December 16, 2010

Sorry Mum, Think You Lost Your Sweater

This morning I was pretty lazy while I should have been getting Justin's Twelve Days Of Christmas gift stratigically placed. At what I believe to be the last minute, I jumped out of bed to place it someplace. When I saw his phone on the counter, I tucked it under it and waited for him to spot it. I've decided I want to see his reactions to the presents now, and stick around waiting for him to see them and open them. (I am just now wondering how presents eight and nine are going to go since Justin will be away, working out of town. Going to have to give this one some thought overnight.)

Ever since Monday, after staying up listening to Justin being sick, I haven't put much effort into myself.
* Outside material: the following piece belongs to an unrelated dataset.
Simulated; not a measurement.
{"formula": "Sr3La3Zn2RuO12", "space_group": "Cm", "property": "dielectric response", "method": {"name": "r²SCAN finite displacements for the vibrations and the Born charges, by forces and Berry phases, and PBEsol+U (U = 3.5 eV on Ru) perturbation theory for the electronic permittivity, at 0 K, in its magnetic order and averaged over that order's domains", "program": "dft", "known_error": "In our tests on magnetic insulators, nearly all with a U, PBEsol's electronic permittivity on its own structures was typically 17% above the measured one (17 crystals, whose mean errors ran from 5 to 40%), and in CrN, where it stood in as it does here, both permittivities were about 35% above those of one measured film, but no tested crystal had a moment on a 4d or 5d metal."}, "notes": ["The indices and the reflectance, at normal incidence, hold well below the gap and above the vibrations, and the polarisability is by Clausius and Mossotti's relation. A single permittivity is a mean over directions, and the single index and the reflectance follow from the mean electronic permittivity. The principal indices are listed lowest first, and the birefringence is their spread.", "Tensors have x along a and y in the plane of a and b, and a Born tensor is that of the atom at its site's listed position, with a row for each direction of the field. An element's sites are numbered in the structure's order.", "The listed frequencies are harmonic, at Γ and transverse, with each degenerate set given once, and a negative one is imaginary. Stability away from Γ wasn't calculated.", "The remaining notes are on the crystal's structure and ground state.", "r²SCAN can choose the wrong magnetic order, or give one to a crystal that really has none."], "caution": "Some of these results are doubtful; see the notes after them.", "structure": {"cell": {"a": 12.683, "b": 5.532, "c": 10.441, "beta": 127.2}, "sites": [["Sr", "2a", 0, 0, 0], ["Sr", "2a", 0.0498, 0, 0.6666], ["Sr", "2a", 0.3349, 0, 0.6617], ["La", "2a", 0.3743, 0, 0.3084], ["La", "2a", 0.6559, 0, 0.3139], ["La", "2a", 0.7253, 0, 0.0074], ["Zn", "2a", 0.0347, 0, 0.3291], ["Zn", "2a", 0.3624, 0, 0.9933], ["Ru", "2a", 0.6886, 0, 0.6606], ["O", "2a", 0.1939, 0, 0.0086], ["O", "2a", 0.2089, 0, 0.3421], ["O", "2a", 0.5385, 0, 0.6763], ["O", "2a", 0.541, 0, 0.0023], ["O", "2a", 0.8298, 0, 0.3047], ["O", "2a", 0.8376, 0, 0.6429], ["O", "4b", 0.0975, 0.257, 0.4953], ["O", "4b", 0.2731, 0.2547, 0.8226], ["O", "4b", 0.4434, 0.2484, 0.1646]], "relaxed_in": "r²SCAN", "starting_structure": "a calculated one from the Materials Project"}, "values": {"static_permittivity": null, "electronic_permittivity": 5.5, "ionic_permittivity": null, "refractive_index": 2.35, "principal_refractive_indices": [2.317, 2.33, 2.388], "birefringence": 0.072, "reflectance_below_the_gap": 0.162, "electronic_polarisability_Å3_per_formula_unit": 41.8, "static_permittivity_tensor": null, "electronic_permittivity_tensor": [[5.4, 0, -0.1], [0, 5.43, 0], [-0.1, 0, 5.67]], "born_charges_e": [{"site": "Sr1", "mean": 2.5, "tensor": [[2.78, 0, 0.19], [0, 2.22, 0], [0.28, 0, 2.5]]}, {"site": "Sr2", "mean": 2.56, "tensor": [[2.77, 0, 0.1], [0, 2.84, 0], [-0.04, 0, 2.06]]}, {"site": "Sr3", "mean": 2.55, "tensor": [[2.86, 0, 0], [0, 2.7, 0], [0.01, 0, 2.1]]}, {"site": "La1", "mean": 4.08, "tensor": [[4.69, 0, 0.03], [0, 3.36, 0], [0.25, 0, 4.19]]}, {"site": "La2", "mean": 4.09, "tensor": [[4.85, 0, -0.31], [0, 3.42, 0], [-0.41, 0, 4.01]]}, {"site": "La3", "mean": 4.12, "tensor": [[4.48, 0, -0.44], [0, 3.57, 0], [-0.32, 0, 4.31]]}, {"site": "Zn1", "mean": 2.55, "tensor": [[2.32, 0, 0.14], [0, 2.73, 0], [-0.06, 0, 2.59]]}, {"site": "Zn2", "mean": 2.62, "tensor": [[2.34, 0, -0.04], [0, 2.6, 0], [-0.03, 0, 2.91]]}, {"site": "Ru", "mean": 5.58, "tensor": [[5.05, 0, -0.2], [0, 5.75, 0], [-0.42, 0, 5.94]]}, {"site": "O1", "mean": -2.63, "tensor": [[-2.5, 0, -0.08], [0, -2.63, 0], [0.03, 0, -2.75]]}, {"site": "O2", "mean": -2.62, "tensor": [[-3.48, 0, 0.16], [0, -2.47, 0], [0.37, 0, -1.91]]}, {"site": "O3", "mean": -2.4, "tensor": [[-3.68, 0, 0.14], [0, -1.56, 0], [0.22, 0, -1.95]]}, {"site": "O4", "mean": -2.65, "tensor": [[-3.59, 0, 0.17], [0, -1.93, 0], [-0.08, 0, -2.43]]}, {"site": "O5", "mean": -2.75, "tensor": [[-3.49, 0, 0.3], [0, -2.39, 0], [0.08, 0, -2.36]]}, {"site": "O6", "mean": -2.37, "tensor": [[-3.66, 0, 0.12], [0, -1.59, 0], [0.19, 0, -1.87]]}, {"site": "O7", "mean": -2.51, "tensor": [[-1.69, 0.01, -0.05], [0.01, -2.87, -1.09], [0.01, -0.83, -2.95]]}, {"site": "O8", "mean": -2.5, "tensor": [[-1.61, 0.12, 0.05], [0.08, -2.94, 1.2], [0.13, 1.01, -2.94]]}, {"site": "O9", "mean": -2.61, "tensor": [[-2.57, 0.17, -0.14], [0.13, -2.5, 0.42], [-0.17, 0.01, -2.77]]}], "infrared_active_frequencies_cm-1": [-33, 13, 50, 57, 69, 90, 96, 100, 105, 108, 110, 112, 117, 130, 133, 141, 150, 152, 152, 159, 162, 166, 168, 173, 191, 200, 212, 218, 218, 228, 231, 238, 251, 253, 257, 267, 273, 275, 292, 313, 320, 332, 339, 349, 351, 361, 369, 404, 430, 446, 465, 477, 493, 505, 532, 634, 640, 641, 734, 758], "permittivity_that_each_adds": null, "other_optical_frequencies_cm-1": [], "highest_polar_longitudinal_frequency_cm-1": 762}, "ground_state": {"method": "r²SCAN", "program": "dft", "energy_above_hull_meV_per_atom": 18, "magnetic_order": "antiferromagnetic"}, "notes_on_the_results": {"notes": ["Perturbation theory here doesn't take r²SCAN with spin, so the electronic permittivity is PBEsol+U's, on the same structure. HSE06 gave no electronic permittivity. One of its runs stopped before its end. So PBEsol stood in for HSE06, with a U of 3.5 eV on Ru. In our tests PBEsol+U's value was 8 to 34% above HSE06's in seven magnets, and 81% in one with a narrow gap, so it doesn't compare well with another crystal's in HSE06.", "The static permittivity is too unsure to count as a result. A polar vibration, at 33i cm⁻¹, is too near zero to tell whether the crystal would distort, since for such a vibration a real frequency under 60 cm⁻¹ can't be told from an imaginary one. From the electrons and the real vibrations alone, the static permittivity would be 961 along b, and from 27.8 to 31.2 in the plane of a and c, with a mean of 340. That leaves out a polar vibration that came out imaginary or at zero, so a real crystal's value may be far higher for a field along that vibration's dipole.", "The lowest optical vibration's kinetic energy is 57% La and 42% O, and the highest one's 99% O.", "By site, the lowest vibration's kinetic energy is 48% La3 and 30% O1.", "With so narrow a gap the electronic permittivity can be far off.", "For comparison, the crystal was relaxed again and calculated wholly in PBEsol, with a U of 3.5 eV on Ru. Its volume there is 1.5% smaller, and its space group is P1. Its gap on the k-mesh is then 0.62 eV. That gives a mean electronic permittivity of 5.55 and no firm static one, with the lowest vibration at 52 cm⁻¹. That relaxation, and any run in PBEsol with phonons or Berry phases, count in this record's times, but not in its values.", "The remaining notes are on the crystal's structure and ground state.", "Without a U, the gap in r²SCAN of a compound with moments on an open d shell can be several times too narrow.", "The ground state leaves out spin–orbit coupling, which is strong on Ru, and can change or remove the moments, and with them the order and any gap."]}, "run_times": {"this_property": ["r²SCAN finite-difference Γ-point phonons with their ground state (42 atoms, 45 k-points, spin-polarised): 1.8 h on 16 vCPUs (Intel Xeon).", "r²SCAN single point with Berry-phase polarisation, 127 runs (42 atoms, 120 k-points, spin-polarised): 2.0 to 10 min each on 16 vCPUs, summing to 8.5 h.", "HSE06 single point (42 atoms, 20 k-points, spin-polarised): 3.5 min on 16 vCPUs (Intel Xeon).", "HSE06 DFPT permittivity and Born charges with their ground state, unfinished (42 atoms, 20 k-points, spin-polarised): 16 h on 32 vCPUs (Intel Xeon).", "PBEsol+U single point, 4 runs (42 atoms, spin-polarised): from 22 s (16 k-points) to 2.2 min (96 k-points) on 16 vCPUs, summing to 4.7 min.", "PBEsol+U single point with band energies, 5 runs (42 atoms, 84 k-points, spin-polarised): from 71 s (bands at 15 k-points) to 5.1 min (bands at 154 k-points) on 16 vCPUs, summing to 13 min.", "PBEsol+U DFPT permittivity and Born charges with their ground state (42 atoms, 84 k-points, further k-points of its own for the field's response, spin-polarised): 12 min on 16 vCPUs (AMD EPYC).", "PBEsol+U relaxation (42 atoms, 45 k-points, spin-polarised, 7 steps): 3.4 min on 16 vCPUs (Intel Xeon).", "PBEsol+U DFPT Γ-point phonons, permittivity and Born charges with their ground state (42 atoms, 84 k-points, further k-points of its own for the field's response, spin-polarised): 2.3 h on 16 vCPUs (Intel Xeon).", "Together these used 710 vCPU-hours."]}}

Yesterday was the first day I'd worn makeup (in five days), and my manager at work quizzed me as to my makeup wearabouts. It all started Saturday for my Christmas party when we were running late - I through it all into my purse, to put on while Justin drove. When we were getting ready to leave the party, I suddenly realized I forgot to put it on. Since it was in my purse and not in the bathroom, I didn't have it close at hand Monday morning, and was running out of time anyways. And I value sleep over my appearance any day, but even more so when I didn't get a good rest. Today I wore makeup and did my hair - I should get a treat! Mike this morning thought Justin must have noticed the past few days, and complained about my lack of effort; yea right - he knows better than to do that. I did feel more complete, and better today though; glad my efforts weren't in vain!

I had been talking about a sweater of my mum's to her last week. I have the exact same on in red, and have been really wanting a teal one, but since we bought them last year it's kind of impossible. When she picked me up for shopping on Saturday, she brought the sweater over for me to try on. That's right, my mum and I can share clothes now. I never, ever thought I'd ever see the day that a) she would be relatively my size and 2) thought she'd wear something I actually like, and would want to wear. (Ignore my alphas to numeros - it's a joke I have with Sheldon). Now that both of those have happened, she said we can share this sweater. Hrrrmmm... let's see here, does sharing mean that it's life will now be spent at my house, with me wearing it? I love this sweater in this colour, and really wish I had bought this one instead of the red one originally. Another teal item in my closet, sorry mum, it's camoflauged in there amoungst all my other teal items!